### THE PROBLEM
Wherever "formation" occurs in the entries, copy the line that holds it.

### EXERCISE MATERIALS
Computed values

1. Sc₃Cu₄Si₄ (space group No. 71): r²SCAN mean energy of a set of vacancies 1.87 eV
2. Y₄ZnN₃ (space group No. 194): r²SCAN energy of formation -1.47 eV per atom
3. Cu₂₄Al₇Si (space group No. 44): r²SCAN net moment 0.00 μB per atom
4. β1-Cu₃Al(110) slab: r²SCAN adsorption energy of whole H2O in r2SCAN -0.55 eV
5. Mg₈In₇WF₄₀ (space group No. 5): r²SCAN (remark: the magnetic order is undecided) net moment 0.05 μB per atom
6. TiTaSe(001) slab (space group No. 129): vdW-DF-cx surface energy 0.26 J/m²
7. Cs₃AgSe₂ (space group No. 167): r2SCAN+rVV10 energy of formation -1.07 eV per atom
8. AgInW₂O₈ (space group No. 13): HSE calculated least direct gap 3.52 eV, calculated band gap with spin-orbit coupling 3.36 eV [experiment: AgInW2O8 (P2/c): band gap 3.12 eV (nanostructure, UV-vis diffuse reflectance)]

### RESPONSE AREA
2. Y₄ZnN₃ (space group No. 194): r²SCAN energy of formation -1.47 eV per atom
7. Cs₃AgSe₂ (space group No. 167): r2SCAN+rVV10 energy of formation -1.07 eV per atom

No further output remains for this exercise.